In public key cryptography based on the discrete logarithm problem (DLP) one needs to compute scalar multiples of an element in a given cyclic group. It is then interesting to look for groups and algorithms allowing an easy computation of such an arithmetic operation. In the elliptic case of the DLP, \textit{N. Koblitz} [in: Advances in cryptology, Proc. Conf. Crypto'91, Lect. Notes Comput. Sci. 576, Springer 279--287 (1992; Zbl 0780.14018)] proposed the use of the so called subfield or Koblitz elliptic curves.
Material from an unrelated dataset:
DFT results

Experiment gives NdMg3 (Fm-3m) a volume of 25.23 Å³/atom (diffraction). PBE gives β1-NdMg3 a volume of 26 Å³ per atom. When Ca3Rh8B6 (Fmmm) is measured, the volume is 13.37 Å³/atom (diffraction). PBE predicts that Ca3Rh8B6 (space group Fmmm) has a volume of 14 Å³ per atom. When As1 Li1 Se2 (Cc) is measured, the volume is 21.74 Å³/atom (100 K, diffraction). rev-vdW-DF2 predicts that As1 Li1 Se2 (space group Cc) has a volume of 22 Å³ per atom. r²SCAN+rVV10 gives Br6 Ga2 I1 Li1 (space group P21) a volume of 34 Å³ per atom. Experimentally, Cl3 Ti1 (R-3) has a volume of 24.04 Å³/atom (diffraction). PBE predicts that Cl3 Ti1 (space group Pnma) has a volume of 28 Å³ per atom. r²SCAN predicts that Ag1 S2 Y1 (space group R3m) has a volume of 24 Å³ per atom. r²SCAN+U+rVV10 gives brannerite-type CuV2O6 (space group C2/m) a volume of 11 Å³ per atom. r²SCAN gives YPd3B (space group Pm-3m) a volume of 16 Å³ per atom. r²SCAN predicts that Cu1 F1 Sr1 Te1 (space group P4/nmm) has a volume of 21 Å³ per atom. PBE predicts that ZrVGe (space group P4/nmm) has a volume of 17 Å³ per atom. Measurements on Er1 Ge1 Ti1 (P4/nmm) find a volume of 20.22 Å³/atom (diffraction). PBE predicts that Er1 Ge1 Ti1 (space group P4/nmm) has a volume of 21 Å³ per atom. PBE gives Ni2GaAlSn (space group P3m1) a volume of 15 Å³ per atom. PBE predicts that Ga5 V11 (space group I422) has a volume of 14 Å³ per atom. r²SCAN predicts that Bi2 Ga1 O6 (space group P42/mnm) has a volume of 13 Å³ per atom. r²SCAN gives ordered Hf0.5Zr0.5O (space group P-6) a volume of 13 Å³ per atom. r²SCAN+U predicts that Cr1 F6 K2 Sn1 (space group I4/mmm) has a volume of 17 Å³ per atom. In experiments on S3 Ta1 Tl1 (Pnma), the volume is 22.97 Å³/atom (diffraction). r²SCAN+rVV10 gives S3 Ta1 Tl1 (space group R-3) a volume of 26 Å³ per atom. r²SCAN predicts that Hg2 Li1 O2 (space group C2/m) has a volume of 17 Å³ per atom. r²SCAN gives Br3 Cs1 Yb1 (space group Pm-3m) a volume of 37 Å³ per atom. r²SCAN gives As4 Ba2 Co1 Mn3 (space group C2/c) a volume of 23 Å³ per atom. PBE gives GdNbN2S (space group P3m1) a volume of 15 Å³ per atom. r²SCAN+D4 predicts that Cl1 N1 O4 W2 (space group Pm) has a volume of 16 Å³ per atom. r²SCAN gives Cr3 Mg2 S8 Y1 (space group R-3m) a volume of 20 Å³ per atom. Experimentally, B3 Na1 O5 (P21/c) has a volume of 11.12 Å³/atom (diffraction). r²SCAN+rVV10 gives B3 Na1 O5 (space group P21) (no spin) a volume of 9 Å³ per atom. r²SCAN+rVV10 predicts that As2 Sr1 Th1 (space group R-3m) has a volume of 29 Å³ per atom. HSE06 gives CsLi4F5 (space group F-43m) a volume of 14 Å³ per atom. HSE06 predicts that As1 K2 (space group Immm) has a volume of 37 Å³ per atom. r²SCAN+U+rVV10 predicts that WMoBr4Cl2 (space group C2/m) has a volume of 28 Å³ per atom. r²SCAN+rVV10 predicts that Na2FeCuAs2 (space group Ibam) has a volume of 18 Å³ per atom. r²SCAN gives Cu2 Li1 Na3 S3 (space group P4/nmm) a volume of 17 Å³ per atom. r²SCAN+D4 predicts that Se1 Te1 W1 (space group R3m) has a volume of 23 Å³ per atom. Experiment gives TaRh3 (Pm-3m) a volume of 14.38 Å³/atom (diffraction). r²SCAN predicts that L12 TaRh3 (space group Pm-3m) has a volume of 14 Å³ per atom.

The Frobenius endomorphism allows then to speed up the computation of scalar multiples of a point. In the hyperelliptic case an alternative approach has been proposed: Let \(D\in \text{Cl}({\mathcal C}| \mathbb{F}_{q^n})\)\, be an ideal class, \({\mathcal C}\) hyperelliptic curve defined over \(\mathbb{F}_q\). A ``random'' ideal class \(D_m\)\, is found as \[ D_m= \sum m_j\sigma^j(D),\,\, m=(m_0,m_1,\dots,m_{k-1}) \] with \(\sigma\) the Frobenius endomorphism induced by the field extension \(\mathbb F_{q^n}| \mathbb F_q\) and \(m=(m_0,m_1,\dots, m_k)\), \(m_i\) in a certain set of integers \({\mathcal R}\). The drawback of this construction is that more than one \(m\) can give the same ideal class. The present paper approaches this problem and find an upper bound on the number of representations of a given ideal class (theorem 2, section 3). In the particular case of genus 1 the authors consider a modified algorithm for the Koblitz elliptic curves due to \textit{J. Solinas} [Des. Codes Cryptography 19, 195--249 (2000; Zbl 0997.94017)], which uses a representation of \(m\) in the so-called non-adjacent form (\(m_i\in \{0,\pm 1\}\)\, and such that two consecutive terms are never both nonzero). Theorem 3, section 3 gives an upper bound on the number of representations in this case. As a corollary the authors give an expression for the probability of a collision (Section 4).